5. HANIA - KISSAMOS (see Map
Kasteli, officially Kissamos or Kasteli Kissamou (Kasteli of
Kissamos), is the major town of the Kissamos county and has
developed into a fairly large place with plenty of conveniences.
This development is due to the fruit and juice canning industry,
the vineyards, the well-selling olive oil as well as other agricultural
It is also due to the many tourists it attracts without even
having sights or beaches. The reason for this is its harbour
and the boat lines to and from Githio and Kalamata at the south
end of the Peloponnese. Most foreign tourists who arrive from
their countries to the port of Patras, and especially the German
bikers, find it very convenient that they can board a ship in
the Peloponnese and get off in Crete. In this way they do not
only avoid the unpleasant journey to Piraeus and the jungle
of Athens, but they also get to explore Crete without having
to go back and forth, because the ship docks at the westernmost
port of the island.
The town has a history of at least 2500 years behind it. In
antiquity it was called Kissamos and it served as the seaport
of ancient Polirrinia.
It flourished from the classical times till the Roman period
and was a close ally of the Romans, which is why they did not
only spare it when they conquered other Greek towns but they
even adorned it with many public buildings. These included a
large theatre, public baths, and a large aqueduct which provides
the town with water to this day! In addition, the Romans built
many luxurious villas.
Today, foundations of Roman villas are quite frequently discovered
in the town’s building sites, and many of the finest floor
mosaics have come to light, dating from the 2nd and 3rd century
AD. One of these is in the archaeological site right behind
the Health Centre of the town.
Kissamos has been well fortified throughout its history, because
its close proximity to the sea and its considerable wealth invited
Those who built the strongest walls, though, are the Venetians,
who were masters in the art of fortifying a town. The Venetian
Rule spanned the period between 1204 and 1664 AD, and the Castelo,
built from the very first days of it, became a landmark of the
town, which was thence called Kasteli. (They also named it Kasteli
Kissamou in an effort to distinguish it from the dozens of other
Kastelis all over Crete). During its long history the town was
besieged countless times, so the famous Castelo was often destroyed
and rebuilt. What survives of it today is a jumble of parts
built at different historical times. These can be seen just
about anywhere, and unfortunately they have been left to their
fate without the least provision for maintenance.

Exercise set
1. For each statement, answer yes or no according to the text on Kissamos and quote the words that decide it: (a) In antiquity the town was the seaport of Polirrinia. (b) The large aqueduct has stopped supplying the town with water. (c) Upkeep is provided for the surviving parts of the Castelo.
2. List every kind of public building that the text on Kissamos names in the sentence beginning "These included".
3. Between which years did the Venetian Rule last, according to the text on Kissamos?

Dataset extract
First-principles data

## FeSi2 (space group Cmce, #64), temperature: 600, doping: 19
r²SCAN results
Fermi surface complexity factor at an electron concentration of 10¹⁹ cm⁻³ and 600 K: 1.6
thermoelectric power factor (PF) anisotropy ratio, best/worst axis, with electron doping optimized for the best axis (T = 600 K): 2.6
complexity factor at 600 K under 10¹⁹ cm⁻³ hole doping: 1.6
peak σS² along the most favourable axis relative to σS² along the least favourable axis at equal p-type doping (600 K): 1.8

## K2Pd3Se4 (space group Fddd), temperature: 600, doping: 19
r²SCAN results
Fermi surface complexity factor at an electron concentration of 10¹⁹ cm⁻³ and 600 K: 3.3
thermoelectric power factor (PF) anisotropy ratio, best/worst axis, with electron doping optimized for the best axis (T = 600 K): 2.1
complexity factor at 600 K under 10¹⁹ cm⁻³ hole doping: 0.9
peak σS² along the most favourable axis relative to σS² along the least favourable axis at equal p-type doping (600 K): 6.7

hexagonal Lu5Ge3 [P63/mcm, No. 193]
functional: HSE06+D3
cell volume per atom: 22 Å³ per atom

cubic Hf3N4
functional: revPBE
cell volume per atom: 11 Å³ per atom
experiment: volume = 10.75 Å³/atom (diffraction)

wurtzite-stannite Cu2MgSiS4
functional: B3LYP
cell volume per atom: 20 Å³ per atom
experiment: volume = 18.83 Å³/atom (293 K, diffraction)

Ba2YInSe5 [Cmc21]
functional: RPBE
cell volume per atom: 32 Å³ per atom
experiment: volume = 29.37 Å³/atom (153 K, diffraction)

Er3Al5O12 [Ia-3d]
functional: revPBE
cell volume per atom: 11 Å³ per atom
experiment: volume = 10.72 Å³/atom (102 K, diffraction)

columbite-type CaNb2O6
functional: r²SCAN+rVV10
cell volume per atom: 12 Å³ per atom
experiment: volume = 12.41 Å³/atom (diffraction)

δ-AuSn [P63/mmc, No. 194]
functional: RPBE
cell volume per atom: 25 Å³ per atom
experiment: volume = 22.35 Å³/atom (diffraction)

hexagonal YNiAl [P-62m, No. 189]
functional: BLYP
cell volume per atom: 19 Å³ per atom

orthorhombic PdSe2 [Pbca]
functional: r²SCAN+D4
cell volume per atom: 22 Å³ per atom
experiment: volume = 21.20 Å³/atom (diffraction)

orthorhombic perovskite ScAlO3
functional: MS2
cell volume per atom: 9 Å³ per atom
experiment: volume = 9.30 Å³/atom (293 K, diffraction)

orthorhombic IrS2 [Pnma, No. 62]
functional: RPBE
cell volume per atom: 17 Å³ per atom
experiment: volume = 16.54 Å³/atom (diffraction)

tetragonal BeSO4 [I-4, No. 82]
functional: r²SCAN+D3
cell volume per atom: 11 Å³ per atom
experiment: volume = 11.59 Å³/atom (diffraction)

tetragonal Na3PS4 [P-421c]
functional: r²SCAN0
cell volume per atom: 21 Å³ per atom
experiment: volume = 21.44 Å³/atom (300 K, diffraction)

cubic HoIr [Pm-3m, No. 221]
functional: r²SCAN+rVV10
cell volume per atom: 19 Å³ per atom
experiment: volume = 19.36 Å³/atom (diffraction)

HgCr2S4 [Fd-3m]
functional: MS2
cell volume per atom: 19 Å³ per atom

monoclinic PbSiO3 [P2/c, No. 13]
functional: HSEsol
cell volume per atom: 15 Å³ per atom
experiment: volume = 14.79 Å³/atom (diffraction)

green phase BaSm2CuO5
functional: HSE06
cell volume per atom: 14 Å³ per atom
experiment: volume = 14.42 Å³/atom (diffraction)

β-Ti3Au [Pm-3n, No. 223]
functional: r²SCAN-L
cell volume per atom: 17 Å³ per atom
experiment: volume = 16.54 Å³/atom (diffraction)

monoclinic GaCl3 [C2/m, No. 12]
functional: PBE0
cell volume per atom: 36 Å³ per atom
experiment: volume = 29.31 Å³/atom (diffraction)

hcp Mg [P63/mmc]
functional: LDA
cell volume per atom: 22 Å³ per atom
experiment: volume = 23.79 Å³/atom (diffraction)

seligmannite PbCuAsS3
functional: MS2
cell volume per atom: 22 Å³ per atom
experiment: volume = 22.44 Å³/atom (diffraction)

L21 Co2FeGe
functional: revTPSS
cell volume per atom: 11 Å³ per atom

tetragonal LuNi2B2C [I4/mmm, No. 139]
functional: r²SCAN+D4
cell volume per atom: 10 Å³ per atom

full-Heusler Ni2ZrSn
functional: RPBE
cell volume per atom: 16 Å³ per atom
experiment: volume = 15.45 Å³/atom (diffraction)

| Crystal | Case | Functional | Remark | Result |
|---|---|---|---|---|
| (101)-oriented α-cristobalite SiO2 with a single-silanol surface concentration of 4.9 × 10¹⁴ cm⁻² | N atom (in C12H34N4Zr; bonded to 2 C and Zr; one of 2 alike) of reacted Zr(NEtMe)4 (turned into C12H34N4Zr (with H2 from the slab, on O)), areal coverage of 0.61 per square nanometer | HSE06 ΔSCF on r2SCAN+rVV10 geometries | not checked against measurements; other products may be lower | ΔBE(N 1s) vs. N bonded to 2 C and Zr in Zr(NEtMe)4(g) 1.02 eV |
| bare β-Si3N4(0001) | N atom (in C4H11NSi; bonded to 2 C and Si, and to Si of the surface) of reacted SiMe3(NMe2) (split into C4H11NSi (on N and Si), H (on N) and CH3 (on Si)), coverage 0.67 per nm² | r2SCAN ΔSCF on r2SCAN+rVV10 geometries | not checked against measurements; the surface is metastable, as it has a lower form; other products may be lower | N 1s binding energy shift vs. N bound to 2 C and Si in gas-phase DMATMS 2.79 eV; N 1s BE shift (initial-state only, vs. N bound to 2 C and Si in TMSDMA gas) 4.26 eV; core-hole screening contribution to the N 1s BE shift with respect to N bonded to 2 C and one Si in the free Me3SiNMe2 molecule -1.47 eV |
| Ru(0001) surface with a 1/4 ML p(2×2) oxygen adlayer in hcp hollow sites | N atom (in C6H18N3Si; bonded to 2 C and Si; one of 3 alike) of reacted SiH(NMe2)3 (split into C6H18N3Si (on O) and H (on Ru)), areal coverage of 0.99 per square nanometer | PBEsol ΔSCF on r2SCAN+rVV10 geometries | not checked against measurements; other products may be lower; the hole is probably overscreened in this small cell | N 1s core-level shift relative to N bonded to 2 C and Si in gas-phase SiH(NMe2)3, with the work function of the adsorbate-free surface added 0.39 eV |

DFT results

Compound, Case, Functional, Remark, LDOS at E_F (cation plane 7) [per eV per cation], LDOS at E_F (cation plane 8) [per eV per cation]
"MFM capacitor at V = 0 (film: Pca21 Hf₀.₅Zr₀.₅O₂ (001), both electrodes: Mo (110))", "8 cation planes thick, ordered alloy, bcc Mo strained to fit the film, abrupt single-domain model, polarization counted from cubic fluorite, with 1/6 O added for each outermost cation at its top interface, polarized toward the top interface, planes counted from the interface that the polarization points away from", r2SCAN+rVV10, not checked against measurements, 0.0077, 0.15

First-principles data

Calculations on LiCrPO₄ [I-4, #82] with DFT-PBEsol yield a net magnetic moment of 0.57 μB/atom. With DFT-PBEsol, we obtain for ordered In₀.₅Al₀.₅N [Pmc2₁, #26] a lattice constant a of 3.295 Å, a lattice constant b of 5.758 Å, a lattice constant c of 5.374 Å, a density of 5.531 g/cm³ and a mean distance to the nearest neighbour of 1.958 Å. Calculations on ordered BaZr₀.₅Ti₀.₅O₃ [P4/mmm, #123] (-0.8% strain applied along the [001] axis) with rigid-ion Morse (force field) yield a volume of 13.7 Å³/atom. With PET-MAD-S 1.6 (machine-learned potential), we obtain for R8 Si [R-3] a volume of 18.2 Å³/atom. Experimentally, Si (Fd-3m) has a volume of 20.02 Å³/atom (298 K, diffraction). Calculations on LuScSi₂O₇ [C2, #5] with DFT-HSE06 yield a calculated band gap of 6.66 eV. Calculations on ScGe₂SbSe₅ [P3m1, #156] (-1.5% strain applied along the [1-100] axis) with DFT-HSE06 yield a calculated band gap of 0.82 eV. With r2SCAN+rVV10, we obtain for 1T-TaSe2 [P-3m1] (-1.5% biaxial strain in the (0001) plane) a density of states within about 0.2 eV of the Fermi level of 0.472 states/eV per atom, a mean Fermi velocity of 5.654 10⁵ m/s, an energy relative to the unstrained cell of 5.541 meV/atom and a mean in-plane stress, positive in tension of -2.711 GPa. With GW (G0W0@PBE), we obtain for tetragonal perovskite lead titanium oxide a calculated smallest direct gap of 3.911 eV.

Simulation summary

According to r²SCAN, an H atom (of a hydroxyl; nearest O at 0.985 and 1.76 Å; its O has In at 2.06 Å (which has 6 O), In at 2.17 Å (6 O)) at interstitial H (charge -1; as a hydroxyl; nearest metals In at 2.5 Å, In at 2.6 Å, In at 2.6 Å, Ga at 2.9 Å and In at 3.0 Å) in amorphous In-Ga-Zn oxide (In:Ga:Zn = 1:2:1) (remark: such values missed their lab check, which had only other elements; a learned potential made the glass; it may ionize in a larger cell; metals trap two of the electrons, and in HSE06 such forms are almost never as stable as charge +1; includes a lasting rearrangement of the glass) has a quadrupole coupling C_Q of ²H of 0.229 MHz and a field-gradient asymmetry η of 0.10.

According to RPBE//r2SCAN+rVV10, the reaction Mg(N2H4)2* + 2 Cl* → Mg vacancy + MgCl2(N2H4)2(g) at a top Mg atom (originally bonded to 5 Cl) on (10-14) MgCl2 surface (1.56 nm² cell) (remark: not checked against measurements) has a desorption energy of the etch product of 1.41 eV.

At the ωB97X-D3(BJ) level, gaseous SnF3Cl⁻ (doublet, anion of: chlorotrifluorotin) shows a Hirshfeld charge on the Sn atom of 0.46 e, a least positive Hirshfeld charge on one F atom of -0.38 e, a most positive Hirshfeld charge on one F atom of -0.35 e, a Hirshfeld charge on the Cl atom of -0.38 e, a Hirshfeld spin population on the Sn atom of 0.53 and a lowest Hirshfeld spin population on one F atom of 0.04.

According to one-shot HSE06 on r2SCAN+rVV10 orbitals and geometries, a vacuum-separated Hf0.5Zr0.5O2 (100) slab containing 5 cation planes and constructed from the tetragonal structure (space group P42/nmc) (indexed on a 3.6 × 3.6 × 5.2 Å cell, Hf and Zr in alternate planes, bare) (remark: this method missed its lab check; the k-mesh can miss a band edge) has an ionisation energy (from the bulk band edge, mean of both faces) of 6.91 eV.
{"compound": "beta-Ga2O3", "space_group": "C2/m", "system": "P on Ga's site, on the 4i site with 4 O neighbours at a mean 1.85 Å", "method": "DD-RSH-CAM + a hydrogenic model with r²SCAN's band mass", "remark": "the host's gap may be too wide", "(+1/+2) CTL above the VBM [eV]": 5.62, "(+1/+2) CTL below the CBM [eV]": 0.12, "(0/+1) CTL above the VBM [eV]": 5.71, "(0/+1) CTL below the CBM [eV]": 0.03}
{"compound": "hexagonal gallium nitride", "system": "Na_{Ga} center, total magnetic moment 3 μB for q = +1 and 2 μB for q = 0", "method": "HSE06 hybrid DFT", "remark": "the spin is unsure", "(0/+1) CTL above the VBM [eV]": 0.45, "(0/+1) CTL below the CBM [eV]": 2.77}
{"compound": "wurtzite zinc oxide", "system": "Ag_{Zn} center, total magnetic moment 1 μB for q = 0 and 0 μB for q = -1", "method": "r2SCAN meta-GGA", "remark": "this method missed its lab check", "(-1/0) CTL above the VBM [eV]": 0.51, "(-1/0) CTL below the CBM [eV]": 0.75, "measured": "ZnO (P63mc): defect level above the valence band = 0.2 eV (for Ag, acceptor, photoluminescence), defect level below the conduction band = 0.23 eV (for Ag, acceptor, Zn site)"}
{"compound": "single Li impurity in porous organosilicate glass (SiCOH) with methyl groups numbering two-thirds of the Si atoms", "system": "most stable site in each amorphous cell, cell-averaged", "method": "PBEsol on r²SCAN geometries", "remark": "not checked against measurements; the glass is a bond-switching model", "(0/+1) CTL above the VBM [eV]": 5.19}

Results
1.
(a) Yes: "it served as the seaport of ancient Polirrinia"
(b) No: "a large aqueduct which provides the town with water to this day"
(c) No: "they have been left to their fate without the least provision for maintenance"

2.
- a large theatre
- public baths
- a large aqueduct

3. Between 1204 and 1664 AD.